The game's unique take on covert operations makes for a refreshing experience that's perfectly geared towards slender play sessions. Stages are short and can be completed in a span of 30 seconds to a minute, a trait which leapfrogs the laborious nature of traditional stealth games. However, the release is not a simple strut in the shadows, as traps, surveillance equipment, and more will be keeping a furtive eye on your underhand activities. Fortunately, the title maintains its pick-up-and-go sensibilities, with frequent checkpoints instantaneously deploying replacement clones should you get caught. It's essentially Super Meat Boy meets Splinter Cell – and that's awesome.
Donning a set of spy goggles and a stealth suit, you're tasked with opening and passing through exits in a series of science facility test rooms, trying your best to complete each trial in the swiftest time possible and with the fewest deaths. Computer terminals need to be hacked in order to open the aforementioned escapes, while switches can be interacted with to alter the environments. Puzzles involve toggling lights, activating mobile platforms, and more. The conundrums are accompanied by some precision platforming elements, as you leap across gaps, traverse ledges, and dodge deadly robotic menaces such as security cameras, sentry turrets, laser beams, and more.

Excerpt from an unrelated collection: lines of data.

Formula & Symmetry & Case & Theory & Remark & Result \\
\hline
Ga$_3$InZn$_{14}$O$_{20}$ & P2/m & - & DFT (r2SCAN) & - & K$_0$ 159 GPa \\
PdTlRbI$_4$ & Pmmm & (0 1 0) face, against: TiO2 & band alignment (HSE06, as a correction to r2SCAN+rVV10) & about 0.5 eV more on a face of like energy & HSE06 hole injection barrier from rutile TiO$_2$ -2.70 eV; lowest energy barrier for charge injection from rutile-phase TiO$_2$ with the HSE06 hybrid functional -2.70 eV \\
MnZnO$_2$ & R-3m & - & r2SCAN+U & - & formation enthalpy -1.78 eV per atom \\
Re$_2$VCa$_2$TlO$_{12}$ & C2/c & - & DFT (r2SCAN) & - & magnetic moment 0.00 μ_B/atom \\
Simulation summary

Compound & Symmetry & System & Functional & Remark & Result \\
\hline
Ca$_5$Mg(11-20) slab & P-6m2, #187 & 7.6 Å film & HSE06 & - & calculated E$_g$ 0.00 eV \\
MnNi2S6 & C2/m & - & r2SCAN & - & maximum local spin moment 3.037 μB \\
CaPt$_3$PdB & P6/mmm, #191 & Cu$_{\mathrm{Pd}}$, 1 in 6 & r²SCAN+SOC & - & density of electronic states g(E) within roughly 0.4 eV on either side of the Fermi level 0.400 states/eV per atom \\
ZnCdSn2As4 & I-4 & - & PBEsol & - & polycrystalline shear wave velocity 2.227 km/s; Debye temperature from elastic constants 248.5 K \\
UPS & P4/nmm & N substituting for S, 1 in 8 & MS-B86bl & - & density of electronic states g(E) within roughly 0.4 eV on either side of the Fermi level 1.425 states/eV per atom; spin polarization ratio near the Fermi energy 69.14 %; total spin moment per cell 16.13 μB; maximum local spin moment 2.012 μB \\
SnSi$_3$CGe$_3$ & Pmm2, #25 & B$_{\mathrm{C}}$, 1 in 4 & SOGGA & doubtful: it includes the strain energy of another functional's geometry & energy of substitution -0.99 eV \\
Rb$_2$MgMnF$_6$ & P4/mmm, #123 & - & PBEsol+U & not the ground state & atomic volume 14.4 Å^3/atom \\
Pd$_2$NiAu & P4/mmm, #123 & Ag$_{\mathrm{Au}}$, 25% Ag & PBEsol+DMFT & - & largest lasting magnetic moment of any d shell in the paramagnetic regime 0.856 μB; maximum instantaneous local moment of a d shell 1.065 μB \\
Ga$_4$AlPSb$_4$(11-20) slab & R3m, #160 & 8.5 Å film & PET-OMAD-S (machine-learned potential) & - & E$_{surf}$ 0.51 J m⁻² \\
BaSr$_2$Ca$_4$(11-20) slab & P3m1, #156 & 10.0 Å film & HISS & doubtful: it includes the strain energy of another functional's geometry & E$_{surf}$ 0.40 J m⁻² \\
Cd$_4$S$_3$Te & Cm, #8 & - & PBEsol & - & reflectivity at 589 nm 23.88 %; index of refraction at 589 nm 2.873; imaginary refractive index (589 nm) 0.310; index of refraction at 193 nm 1.840; imaginary refractive index (193 nm) 1.685 \\
V$_3$MnGa$_2$C$_2$ & P3m1, #156 & Ti$_{\mathrm{Mn}}$, 1 in 4 & r2SCAN & doubtful & total spin moment per cell 8.345 μB \\
Ti$_4$PtZn(101) slab & P4/mmm, #123 & 8.9 Å film & r2SCAN & - & ⟨d$_{NN}$⟩ 2.673 Å; film thickness (nucleus to nucleus) 7.613 Å; shortest nearest-neighbor distance 2.571 Å \\
CrRu$_2$(001) slab & C2/m, #12 & 12.0 Å film & PET-OMat-S (machine-learned potential) & - & E$_{surf}$ 2.87 J m⁻² \\
La$_6$CoSn$_2$ & P-62m, #189 & - & HSE06 & - & calculated E$_g$ 0.00 eV \\
ZrTi$_3$Se$_8$ & - & Zr$_{\mathrm{Ti}}^{0}$ in a sheet, 36-atom cell, from the pure elements & PBEsol & - & E$_{form}$ -0.53 eV \\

First-principles data

Crystal; Space group; System; Functional; Remark; Result; lab value
2H delafossite silver aluminum oxide; -; -; PBEsol+D3(BJ); without LO-TO splitting; highest-frequency Γ mode without LO–TO splitting 800 cm^-1; AgAlO2 (3-layer polytype, R-3m): highest zone-centre phonon 711 cm⁻¹ (powder, Raman)
hexagonal Al₃As₂Sb; P6₃mc; -; PET-OMat-S (machine-learned potential); -; formation energy -0.33 eV atom⁻¹; -
cubic AlAuYLi; F4̄3m; -; r²SCAN; -; conduction-band effective mass 0.51 m_0; -
Al3PO7; R3m; -; r²SCAN; without LO-TO splitting; highest-frequency Γ mode without LO–TO splitting 1194 cm^-1; -
monoclinic ZnMnSr₂O₂Se₂; Cm; -; r²SCAN; -; conduction-band effective mass 0.24 m_0; -
BeHg3S4; I-42m; -; HSE; -; calculated direct band gap 1.386 eV; -
rhombohedral AlAgRu₄Mo₂; R3̄m; -; r²SCAN; -; volume per atom 14.5 Å³ per atom; -
monoclinic BSCl; P2₁/m; -; GW (G₀W₀@PBE); -; calculated band gap 4.35 eV; -
trigonal CuNiRu; P3m1; -; WC; -; "density of states within about 0.2 eV of the Fermi energy 1.114 states/eV per atom; Fermi velocity averaged over the Fermi surface 3.186 10⁵ m/s"; -
tetragonal AlSr₃; P4/mmm; -; GGA-PBEsol; -; resistivity ρ at 300 K 46.2 μΩ cm; -
Ag2Al2STeSe2; C2; +1% biaxial strain in the (001) plane; B1WC; -; calculated direct band gap 2.174 eV; -
Li6SbO5I; F-43m; on the lattice of Li6PO5I; DD-r2SCANH; -; calculated direct band gap 5.566 eV; -
Hf3TaO; Pm-3m; -; GGA-PBEsol; without LO-TO splitting; highest-frequency Γ mode without LO–TO splitting 500 cm^-1; -
A15 trivanadium silicide; Pm3̄n; -2% uniaxial strain along [110]; HSE; -; volume per atom 12.6 Å³ per atom; unstrained V3Si (Pm-3n): volume 13.03 Å³/atom (diffraction)
Sc4AsSb2Bi; P2/m; -3.6% biaxial strain in the (001) plane, other dimensions held; OFR2; -; density of states within about 0.2 eV of the Fermi energy 0.168 states/eV per atom; -
cubic SnCoCe₃; Pm3̄m; -; GGA-PBEsol; -; bulk modulus 65 GPa; -
monoclinic AuNaGeSe₂; P2/c; -; GGA-PBEsol; -; volume per atom 24.4 Å³ per atom; -
MgCuZn; Imma; -; GGA-PBEsol; -; "density of states within about 0.2 eV of the Fermi energy 0.249 states/eV per atom; direction-averaged ωp 6.498 eV; ρ × λ (directional average) 11.98 10⁻¹⁶ Ω m²"; -
orthorhombic PdCoTi₄; Cmmm; -; RPA@r2SCAN; -; formation energy -0.33 eV atom⁻¹; -
VOCl; C2/m; -; rVV10; -; net spin moment 0.67 μ_B/atom; -
cubic Cu₂YMg; Fm3̄m; -; HSE; -; "density of states within about 0.2 eV of the Fermi energy 0.719 states/eV per atom; Fermi velocity averaged over the Fermi surface 5.406 10⁵ m/s; Voigt–Reuss–Hill shear modulus 15.54 GPa; Hill-averaged Young's modulus 43.29 GPa; stiffness matrix element C11 95.07 GPa; stiffness matrix element C12 53.89 GPa"; -
cubic PdScP; F4̄3m; -; WC; -; conduction-band effective mass 0.60 m_0; -
CsK3BeBi2; R3m; -; HSE; -; "ω_max(Γ) of the simulation cell 655.0 cm^-1; Cs₄BeBi₂–K₄BeBi₂ mixing energy (R3̄m endmembers as reference) 11.17 meV per atom"; -
trigonal AgScSe₂; P3m1; -; SevenNet-0 (machine-learned potential); -; frequency of the lowest Γ-point optical mode (negative values denote imaginary frequencies) 44.42 cm^-1; -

The stages are snappy and neatly designed, challenging your speedy stealth skills and actively encouraging experimentation as you overcome traps. Dying is a common occurrence, as you figure out the flow of the level. However, much like in Hotline Miami, the instant respawn system and generous checkpoints make death trivial, and prompt you to keep playing. You're expected to fail and make mistakes, and the game actively acknowledges that. Messages can be spotted on walls, ranging from patronising encouragement to taunts. It's wonderfully self-aware.
Levels grow in complexity as you progress, incorporating teleporters and more. It's these stages that demand the most from you, but feel exceptionally rewarding as a result. At the end of each block of objectives is a boss, testing everything that you've encountered previously in a devious mass of security circuitry. Prompting your humanoid to make a mockery out of these adversaries, your hands a blur as you operate on instinct, is quite a thrill. And this is furthered by the online leaderboards, which offer an excellent incentive to replay levels and cut down your times.

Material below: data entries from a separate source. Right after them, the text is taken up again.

Simulation summary

Task: estimate the r²SCAN+U result for MgFe2Mo2O8Cl2 (space group C2/m, No. 12).
Answer: volume 17 Å³/atom

Q: What does DFT (r2SCAN) give for MgMnNiGa (space group F-43m)?
A: The volume is 14 Å³/atom.

Task: estimate the r²SCAN+rVV10 result for RaThBr6 (space group P-31c, No. 163).
Answer: volume 41 Å³/atom

Q: What does r²SCAN+rVV10 give for CsZnPdF5 (space group Imma, No. 74)?
A: The volume is 16 Å³/atom.

Task: estimate the DFT (r2SCAN) result for frohbergite (iron ditelluride) (spin-restricted).
Answer: volume 21 Å³/atom
Measurements on FeTe2 (Pnnm) find a volume of 21.44 Å³/atom (diffraction).

Task: estimate the r²SCAN+U result for La3Mn2NbO9 (space group P-3m1).
Answer: volume 13 Å³/atom

Q: What does PBE+U give for LaMnO3 (lanthanum manganite) (space group Pnma, No. 62)?
A: The volume is 13 Å³/atom.
Experiment gives it a volume of 12.12 Å³/atom (diffraction).

Task: estimate the DFT (r2SCAN) result for Lu4Sc2Ru2Al (space group Immm, No. 71).
Answer: volume 22 Å³/atom

Task: estimate the DFT (r2SCAN) result for YRuZnH6 (space group F-43m, No. 216).
Answer: volume 9 Å³/atom

Q: What does r²SCAN+rVV10 give for Ca3Y2Th2Te10 (space group P-3m1, No. 164) (spin-restricted)?
A: The volume is 36 Å³/atom.

Task: estimate the DFT (r2SCAN) result for BaMgF4 (barium magnesium fluoride) (space group P-62m, No. 189).
Answer: volume 15 Å³/atom
Experimentally, BaMgF4 (Cmc21) has a volume of 14.53 Å³/atom (250 K, diffraction).

Q: What does r²SCAN+rVV10 give for MgZr2Br6 (space group P-3m1, No. 164)?
A: The volume is 25 Å³/atom.

Task: estimate the DFT (r2SCAN) result for suredaite (PbSnS3).
Answer: volume 24 Å³/atom

Task: estimate the DFT-PBE result for SrSO3 (strontium sulfite) (space group P21/m, No. 11).
Answer: volume 15 Å³/atom

Q: What does r²SCAN+rVV10 give for PtO2 (space group Pbcn)?
A: The volume is 11 Å³/atom.

Task: estimate the DFT-PBE result for NaCu5S3 (space group P6322).
Answer: volume 17 Å³/atom

Q: What does DFT (r2SCAN) give for Ba4Hg5O8I2 (space group C2/m, No. 12)?
A: The volume is 25 Å³/atom.

Task: estimate the r²SCAN+rVV10 result for KBiTe2 (space group R-3m).
Answer: volume 36 Å³/atom

Task: estimate the DFT (r2SCAN) result for LiYSF2 (space group Cmcm, No. 63).
Answer: volume 13 Å³/atom

Task: estimate the DFT (r2SCAN) result for NaMgSb (space group F-43m, No. 216).
Answer: volume 28 Å³/atom
In the lab, NaMgSb (P4/nmm) shows a volume of 27.57 Å³/atom (diffraction).

Task: estimate the DFT (r2SCAN) result for Mn3SeS2 (space group Cmcm, No. 63).
Answer: volume 18 Å³/atom

Q: What does r²SCAN+rVV10 give for MnThI6 (space group R-3, No. 148)?
A: The volume is 40 Å³/atom.

Task: estimate the r²SCAN+rVV10 result for CsPbCl3 (cesium lead trichloride) (space group I4/mcm, No. 140).
Answer: volume 35 Å³/atom
Experiment gives CsPbCl3 (Pm-3m) a volume of 35.22 Å³/atom (diffraction).

Q: What does r²SCAN+rVV10 give for (NH4)2(I2)I2 (space group C2/m)?
A: The volume is 20 Å³/atom.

Simulation summary

formula & symmetry & theory & result & measured \\
\hline
Y12Ni6Sn & Im-3 & DFT-r2SCAN & Fermi-level DOS including spin-orbit effects 0.85 per eV per atom & - \\
monoclinic TiSn(PO$_4$)$_2$ & P2$_1$/m & r2SCAN+rVV10 shifted to the HSE06 gap & zero-frequency electronic refractive index 1.99; electronic dielectric constant 3.94; n at 589 nm 2.09; long-wavelength refractive-index anisotropy 0.130; birefringence Δn at 589 nm 0.179; Abbe coefficient 10 & - \\
U3F12·H2O & Cm & r2SCAN+U & atomic volume 13.4 Å³ per atom & volume 13.32 Å³/atom (100 K, diffraction) \\
trigonal plutonium(III) oxysulfide (Pu$_2$O$_2$S) & P$\bar{3}$m1 & DFT-r2SCAN & Bader volume averaged over Pu sites 18.9 Å^3; Bader volume averaged over O sites 13.3 Å^3; Bader volume averaged over S sites 25.9 Å^3 & - \\
orthorhombic Ca$_2$AgGe$_2$Si & Fmmm & DFT-r2SCAN & closest Ge–Si contact distance 2.38 Å; closest Ag–Si contact distance 2.43 Å; closest Ca–Si contact distance 3.21 Å; closest Ca–Ag contact distance 3.24 Å & - \\
tetragonal Co$_4$Al$_3$Si & P4/mmm & DFT-r2SCAN & bulk modulus B$_0$ 202 GPa & - \\
FeVO4 & Cmcm & r2SCAN+U & VB1–VB2 splitting in the spin channel of the VBM 0.10 eV & - \\
tetragonal La$_2$H$_5$ & I4$_1$/amd & DFT-r2SCAN & density of electronic states at ε$_F$ 0.17 per eV per atom & - \\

Scoreboards aren't your only option for sticking with the game, though, as there are collectible helixes, bonus levels, and additional spy suits to unlock. These extra costumes augment you with additional gadgetry to shave seconds off your best times, so it's worth experimenting with them all. One outfit, for example, equips you with temporary invisibility, allowing you to step out of the shadows without fear of instant death. There's even a level editor, comprising an intuitive set of tools that allow you to easily create your own devilish challenges. However, it's a shame that there's no way to currently share and download new stages composed by the community.

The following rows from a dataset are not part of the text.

Calculated properties

1. V₄Se₇S (space group P3m1, #156), in the ferromagnetic phase: rVV10 formation energy -0.68 eV/atom
2. PtPdTe₃Se (space group P3m1, #156): DFT-LDA formation energy -0.32 eV/atom
3. V₅Ir₄Pd (space group P4/mmm, #123): PET-MAD-S 1.6 (machine-learned potential) formation energy -0.48 eV/atom
4. HfAg4Zn (space group F-43m): DFT (PBEsol) formation energy 0.14 eV/atom
5. Ba₂TcS₄ (space group I4/mmm, #139): DFT (PBEsol) formation energy -1.38 eV/atom
6. Zr₄C₂NO (space group R3̄m, #166): SevenNet-l3i5 (machine-learned potential) formation energy -1.54 eV/atom
7. CoPt₅ (space group Cmmm, #65): PET-OMat-S (machine-learned potential) formation energy -0.06 eV/atom
8. TiAl₇ (space group Fm3̄m, #225): SevenNet-l3i5 (machine-learned potential) formation energy -0.19 eV/atom
9. zinc germanium nitride (space group R3̄m, #166): WC formation energy 0.70 eV/atom
10. WZnAl₂ (space group I4̄m2, #119): r2SCAN meta-GGA formation energy -0.13 eV/atom
11. Pb₃SnSSe₃ (space group Cm, #8): DFT (PBEsol) formation energy -0.51 eV/atom
12. RbNaRhF₆ (space group P312, #149): WC (remark: doubtful: it includes the strain energy of another functional's geometry) formation energy -2.14 eV/atom
13. Mg₂Sn₂SbPAs₂ (space group P1, #1): r2SCAN meta-GGA formation energy -0.34 eV/atom
14. NbSn₂S₆ (space group C2/m, #12): rev-vdW-DF2 formation energy -0.68 eV/atom
15. Ni5Cu2Sn (space group I4/mmm): vdW-DF-cx (remark: doubtful: it includes the strain energy of another functional's geometry) formation energy -0.04 eV/atom
16. Y₂Cu₄Bi₅ (space group I4/mmm, #139): r2SCAN meta-GGA formation energy -0.24 eV/atom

Computed values

When NiO (Fm-3m) is measured, the volume is 9.08 Å³/atom (diffraction). When rock salt NiO is calculated with DFT-PBE (remark: not the ground state; doubtful), the mean atomic volume is 9.4 Å^3/atom.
DFT (LDA) run on monoclinic Al2GaInN8Sc4 (space group P2/m, no. 10), Al-site Ge, 1 of 4 replaced (remark: doubtful: it includes the strain energy of another functional's geometry) finished: substitution energy = 3.37 eV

Regardless, you can power through the campaign and construct your own trials on the move, as the title is playable on both the PS3 and Vita. The release supports full cross-buy, and even a cloud save option for swiftly switching between the platforms. However, the game looks best on Sony's handheld, with the small screen enhancing the title's sharp sprites. Irrespective of platform, though, it can be a dull affair, partly due to the covert theme. There are some nice touches – your clone's goggles change colour to denote whether you're visible, for example – but on the whole, it's a little drab. Given the dystopian science facility setting, there was an opportunity to rival Portal here, but that potential largely goes unfulfilled from a graphical perspective.
Stealth Inc: A Clone in the Dark sneaks past the usual tactical espionage action tropes, serving up a fast-paced adventure that's enjoyable in short bursts. While the release could have used a little more visual impact, the leaderboard loop is moreish, and there's plenty to do. Keep your viewfinder focused on this one, and don't let it slip you by.